Coulter's speech was part right-wing stand-up routine--she called Senator Edward Kennedy "the human dirigible"--and part bloodcurdling agitprop. "Liberals like to scream and howl about McCarthyism," she concluded. "I say, let's give them some. They've had intellectual terror on the campus for years ... It's time for a new McCarthyism." Curtain.
Liberals who believe that Bush's is the show-no-weakness, make-no-apology presidency see Coulter as its Ur-spokeswoman. That is a facile insult both to Bush, who constantly professes a desire to unite the country, and to Coulter, who wouldn't mind if much of the country moved to Canada. But unlike Bill O'Reilly, the Fox News star, Coulter has never wobbled on Bush's signature deed, the war in Iraq. "The invasion of Iraq has gone fabulously well," she wrote last June, a few weeks after O'Reilly suggested the U.S. might need to pull out. Her only argument with Bush is that he isn't more like President Reagan. "'Compassionate conservative,'" she says, "carries the same negative implications as 'articulate black.'" Coulter believes not just in less government but in almost no government. She would eliminate the departments of Education, Commerce, Agriculture and several others.

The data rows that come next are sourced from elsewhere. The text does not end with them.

Simulation summary

| Compound | Symmetry | Case | Functional | Remark | e²qQ/h of ²⁷Al [MHz] | ∫(ρ↑ − ρ↓) dV over the atom's Voronoi cell [electrons] |
|---|---|---|---|---|---|---|
| sapphire (aluminium oxide) | - | P incorporated on the Al sublattice (PAl), charge -3, spin 1/2, about C1 symmetry, nucleus: Al with 6 O at 1.83 to 1.98 Å, 4.49 Å from the atom with the most spin | r²SCAN on HSE06 geometries | this charge is never the stable one | -2.71 | 0.006 |
| wurtzite AlN | P63mc | N on Al's site, charge -3, spin 1/2, about C1 symmetry, nucleus: Al with 4 N at 1.83 to 1.90 Å, 3.64 Å from the atom with the most spin | DD-PBE0 on HSE06 geometries | - | -3.93 | 0.002 |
Computed values

We ran r²SCAN on Nb19Ge5 (Pmmm) (spin-orbit: if heavy) and found that its logarithmic mean energy of the phonons that couple in r2SCAN, with any correction for spin-orbit coupling is 17.5 meV, its London penetration depth without defects in r2SCAN, with any correction for spin-orbit coupling is 130 nm, its coherence length without defects in r2SCAN, with any correction for spin-orbit coupling is 4 nm, its spread of the superconducting gap over the Fermi surface in r2SCAN, with any correction for spin-orbit coupling is 33 % and its product of λ and the phonons' mean square energy in r2SCAN, with any correction for spin-orbit coupling is 526 meV². We ran r²SCAN on a (111) slab of CuAlO2 (I-42d) and found that its surface energy is 1.37 J/m2. When the (100) surface of PtSnS4 (P2/m) is calculated with r2SCAN+rVV10, the surface energy is 0.17 J/m2. When LaCo4Sn3Sb9 (R3) (temperature: 600, bands: hse06, carriers: electrons, doping: 19) is calculated with strained cells' levels (r2SCAN, without spin-orbit coupling), the electrons' deformation potential is 1.6 eV. When Ca4(O2)F6 (P63/mmc) is calculated with HSE06, the calculated least direct gap is 6.44 eV. When the (11-1) surface of Hg3Ga2S2Cl4 (C2/m) is calculated with r²SCAN, the surface energy is 0.06 J/m2. We ran r²SCAN on the (120) surface of LiPd3H4 (Pbam) and found that its surface energy is 0.76 J/m2. We ran r2SCAN+rVV10 on NiNb8PTe8 (Pba2) and found that its density is 6.60 g/cm³, its energy above competing phases is -17 meV/atom, its cohesive energy is 5.23 eV/atom and its states at Fermi level is 0.50 per eV per atom. When MgS2 (Pa-3) (wavelength: 193) is calculated with HSE06 with independent particles, the absorption coefficient at 193 nm on HSE06's bands is 25.15 per μm, the electronic permittivity by independent particles on HSE06's bands is 5.03 and the Abbe number on HSE06's bands is 21.1. We ran r²SCAN on ThRu2P2 (P3221) and found that its shear modulus is 69 GPa and its Young's modulus is 183 GPa. When La2Ni2I (P-6m2) is calculated with r²SCAN, the volume is 26.1 Å³/atom. We ran HSE06 on KMgAlP2 (P2/m) and found that its volume is 23.3 Å³/atom. We ran r2SCAN+rVV10 on ordered GeSe0.75S0.25 (R3m) (temperature: 300) and found that its lattice thermal conductivity along c at 300 K by the Boltzmann equation in r2SCAN is 0.58 W/(m K). We ran PBEsol on ScTi3Zn4 (Im-3m) and found that its shear modulus is 50 GPa and its Young's modulus is 131 GPa. We ran r2SCAN+rVV10 on MgSn3Ge4Te8 (R3m) and found that its static dielectric constant is 467.7. We ran r²SCAN on NaSmRhTaO6 (P21/m) (remark: 4f moments left out) and found that its net magnetic moment is 0.00 μB/atom.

DFT results

HfGeO4 [P-4m2, No. 115] by SevenNet-l3i5 (machine-learned potential) => average volume per atom 10.8 Å³/atom [measured: HfGeO4 (I41/a): volume 10.34 Å³/atom (diffraction)]
SnMoSe4, nanosheet, +2.4% uniaxial strain in its plane, at right angles to a shortest lattice vector by DFT-PBE => work function 5.29 eV
ordered Sn0.5Ge0.5 [P63/mmc, No. 194] by DFT-PBE => average volume per atom 25.0 Å³/atom
ZrMn4Si2 [P42/mnm, No. 136] by DFT-PBE => lattice constant a 6.851 Å, unit-cell parameter c 3.835 Å
HfSnS3O [Cm, No. 8] by DFT (r2SCAN) => lattice constant a 8.113 Å, unit-cell edge length b 8.478 Å, unit-cell parameter c 7.304 Å, ρ_calc 5.430 g/cc, ⟨dNN⟩ 2.236 Å, ∠(a, c) of the conventional cell 94.61 deg
CSi5 [C2/m, No. 12] by PET-OMat-S (machine-learned potential) => average volume per atom 16.8 Å³/atom
ordered Sn0.25Ge0.75Te [C2/m, No. 12], -2.4% uniaxial strain along [100] by PBE0 (remark: doubtful: the k-points may have missed a band edge, or a crossing of bands) => calculated direct band gap 0.502 eV
wurtzite-stannite Cu2CdGeS4 [Pmn21] by MACE-MPA-0+D3(BJ) (machine-learned potential) => average volume per atom 19.5 Å³/atom [measured: volume 19.85 Å³/atom (diffraction)]
Hf3Ti4N7 [R-3m, No. 166], at 16 GPa by AM05 => DOS near EF (about ±0.4 eV) 0.347 states/eV per atom
LuSc3Ga2Al2O12 [R3], +1.2% uniaxial strain along [0001] by DFT-PBE (remark: without LO-TO splitting) => highest-frequency Γ mode without LO–TO splitting 679 cm^-1
In2Ga2PSb3 [Amm2, No. 38], +2.4% biaxial strain in the (001) plane by DFT-PBEsol => average volume per atom 29.8 Å³/atom
MnPTe3, nanosheet by hybrid DFT (HSE06) => maximum local spin moment 1.244 Bohr magnetons
Ba2CaV3O9 [C2/m] by PBE+U => maximum local spin moment 1.050 Bohr magnetons
fcc Pd, -3% biaxial strain in the (001) plane, other dimensions held by DFT (r2SCAN) => DOS near EF (about ±0.2 eV) 1.899 states/eV per atom, Fermi velocity averaged over the Fermi surface 3.149 10⁵ m/s, strain energy per atom 35.80 meV per atom, average in-plane normal stress (+ tensile, − compressive) -14.10 GPa
HfZrN2 [Pmma], -3.6% biaxial strain in the (010) plane by DFT (r2SCAN) => calculated Eg 0.00 eV
PbSrZr2O6 [P4/mmm, No. 123], at 9 GPa by DFT-PBE => average volume per atom 13.9 Å³/atom
ScAl2Sb3 [P-6m2, No. 187] by DFT-PBE => ρ_calc 5.267 g/cc, ⟨dNN⟩ 2.874 Å, lattice constant a 4.140 Å, unit-cell parameter c 9.861 Å, mean distance between the antimony site and the 6 closest atoms 2.902 Å
Rb4PtPdC4 [P-3m1, No. 164] by PET-OMat-S (machine-learned potential) => enthalpy of formation -0.08 eV/atom
ordered Sc0.5In0.5N [Cm, No. 8] by DFT-PBE => lattice constant a 12.64 Å, unit-cell edge length b 3.573 Å, unit-cell parameter c 6.158 Å, ρ_calc 5.103 g/cc, ⟨dNN⟩ 2.129 Å, ∠(a, c) of the conventional cell 118.5 deg
α-CsPbI3 [Pm-3m] by DFT-PBEsol => calculated direct band gap 1.147 eV
ScAlO3 [R3c, No. 161] by B3LYP => calculated Eg 6.81 eV
Ga3Se2S, nanosheet by PBE+D4 => electron affinity 3.99 eV
Na2MnCoAs2 [P-4m2, No. 115] by MACE-MPA-0 (machine-learned potential) => K0 31 GPa
ordered Sn0.75Ge0.25O2 [Cmmm, No. 65], -1% uniaxial strain along [001] by HSE06@PBE => calculated Eg 2.41 eV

Calculated properties

ScGaAl2N4 (space group Pm), -0.5% biaxial strain in the (100) plane by DFT-PBEsol => mean atomic volume 11.5 Å^3/atom
tetragonal Ag2 Cd1 Ge1 S4 (space group I-4) by DFT-PBEsol => min. optical phonon freq. at Γ (imag. as negative) 28.12 cm⁻¹
cubic Ca1 Cu1 Ga1 Y1 (space group F-43m) by WC => DOS within ~0.2 eV of EF 0.607 states/eV per atom, average electron speed at the Fermi level 4.665 10⁵ m/s
orthorhombic ordered Mg0.25Cd0.75Se0.5S0.5 (space group Cmm2) by r²SCAN+D3(BJ)-ATM => hole eff. mass (directional harmonic avg.) 0.426 m_e, maximum zone-centre vibrational frequency of the computational cell 332.8 cm⁻¹, ΔE_mix vs. P-43m MgCd3S4 and P-43m MgCd3Se4 5.713 meV atom⁻¹
Ta2Ru2RhCo3 (space group C2/m) by DFT (r2SCAN) => DOS within ~0.2 eV of EF 0.865 states/eV per atom
wurtzite GaAs (space group P63mc), -1% biaxial strain in the (11-20) plane by SCAN0 => theoretical lowest direct bandgap 2.159 eV; vs measured: unstrained GaAs (zincblende, F-43m): band gap = 1.42 eV (300 K, spectroscopic ellipsometry)
trigonal C6 Mo3 Nb1 Ta2 (space group P-3m1) by mBEEF (remark: doubtful: it includes the strain energy of another functional's geometry) => E_f -0.17 eV per atom
cubic As1 Cu3 (space group Pm-3m), under 3 GPa by DFT (LDA) => mean atomic volume 12.0 Å^3/atom; vs measured: As1 Cu3 (P-3c1) at ambient pressure: volume = 13.48 Å³/atom (diffraction)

Computed values

Calculations on cadmium metaniobate (Amm2) with WC (remark: doubtful: it includes the strain energy of another functional's geometry) yield an E_f of -2.3 eV atom⁻¹.
Calculations on Ca3Ag2Zn (P4/mmm) with PBEsol yield an E_f of -0.3 eV atom⁻¹.
Calculations on Cs4CrTe4 (I-42m) with r2SCAN yield an E_f of -1.0 eV atom⁻¹.
With r2SCAN+D3(BJ), we obtain for a two-dimensional (2D) nanosheet of ordered Hf0.8Zr0.2Se2 (C2/m) (1-layer-thick film) an E_f of -1.5 eV atom⁻¹.
Calculations on MnPd4Cu4 (I4/mmm) with r2SCAN (remark: doubtful: it includes the strain energy of another functional's geometry) yield an E_f of -0.2 eV atom⁻¹.
With PBEsol, we obtain for CoPt2Ni (R-3m) an E_f of 0.0 eV atom⁻¹.
With r2SCAN, we obtain for AgSnSb (F-43m) an E_f of 0.1 eV atom⁻¹.
With LDA, we obtain for ordered InSe1.25S0.75 (Cm) (remark: doubtful: it includes the strain energy of another functional's geometry) an E_f of -0.4 eV atom⁻¹.
With r2SCAN+rVV10, we obtain for Ca2PbSnO6 (P21/c) an E_f of -2.3 eV atom⁻¹.
Calculations on Ca2Pd2Sn3Ge (Cm) with PET-MAD-S 1.6 (machine-learned potential) yield an E_f of -0.7 eV atom⁻¹.
With WC, we obtain for Hf2SnN4 (Cmcm) (remark: doubtful: it includes the strain energy of another functional's geometry) an E_f of -1.0 eV atom⁻¹.
Calculations on ZrCo2P2 (P-3m1) with HSE06 (remark: doubtful: it includes the strain energy of another functional's geometry) yield an E_f of -0.8 eV atom⁻¹.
Calculated properties

compound & space group & theory & volume [Å³ per atom] \\
\hline
Nb$_6$RhAu & #200 & HSE03 & 17.2 \\
MoRh & #65 & r2SCAN+D3(BJ) & 14.5 \\
ordered Cs$_{0.5}$Na$_{0.5}$MgP & #99 & r2SCAN & 27.2 \\
MgSc$_2$Se$_2$Te$_2$ & #1 & PET-OMat-S (machine-learned potential) & 33.9 \\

DFT results

compound & space group & system & theory & result \\
\hline
B1 lead sulfide & - & temperature: 300, bands: hse06, carriers: holes, doping: 19 & r2SCAN's bands fitted to HSE06's (with spin-orbit coupling) & energy gap Eg of the band structure used, at the HSE06+SOC level 0.32 eV \\
Pt2Re & P-3m1 & - & LDA & D_calc 21.95 g/cm^3; formation energy with respect to competing phases 89 meV/atom; DOS at EF 0.93 per eV per atom \\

Computed values

| compound | space group | case | method | net magnetic moment μ [Bohr magnetons per atom] | measured |
|---|---|---|---|---|---|
| Ag2KVF6 | Fm-3m | - | PBEsol | 0.16 | - |
| NaTlNi$_2$O$_3$ | P2$_1$2$_1$2$_1$, no. 19 | - | PBE+U | 0.00 | - |
| Gd$_2$CF$_2$ | P$\bar{3}$m1, no. 164 | - | PBEsol+U | 2.80 | - |
| Fe$_3$Co$_2$ | C2/m, no. 12 | (010) plane strained biaxially by +2% | PBE | 2.28 | - |
| pyrochlore Y$_2$Mn$_2$O$_7$ | - | magnetic ordering: ferromagnetic | LDA+U | 0.55 | Y2Mn2O7 (Fd-3m): saturation moment per atom 0.4818 μB (powder, 5 K, magnetization versus field) |
| IrCo7 | P-6m2 | -1.5% biaxial strain in the (0001) plane | PBEsol | 1.47 | - |
| FeIr$_2$Sn$_3$ | Cmmm, no. 65 | at the lattice parameters of FeCo$_2$Sn$_3$ | r2SCAN | 0.30 | - |
| LaBiFe$_2$O$_6$ | R3, no. 146 | magnetic ordering: ferromagnetic | revTPSS | 0.84 | - |
| Mo$_3$VS$_4$Se$_4$ | P3m1, no. 156 | - | r²SCAN+rVV10 | 0.08 | - |
| VPtSSe$_3$ | Pm, no. 6 | - | r²SCAN+rVV10 | 0.17 | - |
| Co$_3$Ag | Imm2, no. 44 | strained +1.5% in shear between [001] and [010] | PBEsol | 1.22 | - |
| VAlO3 | R32 | +2% uniaxial strain along [11-20] | revPBE | 0.40 | - |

She opposes abortion rights and has written that court-ordered school-desegregation plans have led to "illiterate students knifing one another between acts of sodomy in the stairwell."
Coulter conveys an aura of privilege, wealth and--above all--certainty. "Would that we all could have the political and moral clarity that seems to come so effortlessly from Ann Coulter," wrote an admiring Lisa De Pasquale of the Luce Policy Institute last year in the conservative publication Human Events. But can it be effortless? One theory about Coulter is that she is less Joe McCarthy and more a right-wing Ali G, acting out a character who utters what the rest of us won't. ("That led him to masturbate into [White House] sinks?" she asked in 1999, when President Clinton's rough childhood was mentioned on Rivera Live.)
"This isn't a game," Coulter said at CPAC. "The fate of our troops isn't a game. The fate of the victims on 9/11 is not a game." But she told me several times that, as she put it in an e-mail, "most of what I say, I say to amuse myself and amuse my friends. I don't spend a lot of time thinking about anything beyond that."
So which is it? Is she a brave warrior or a shallow hack? Or is Ann Coulter that most unlikely of conservative subspecies: a hard-right ironist?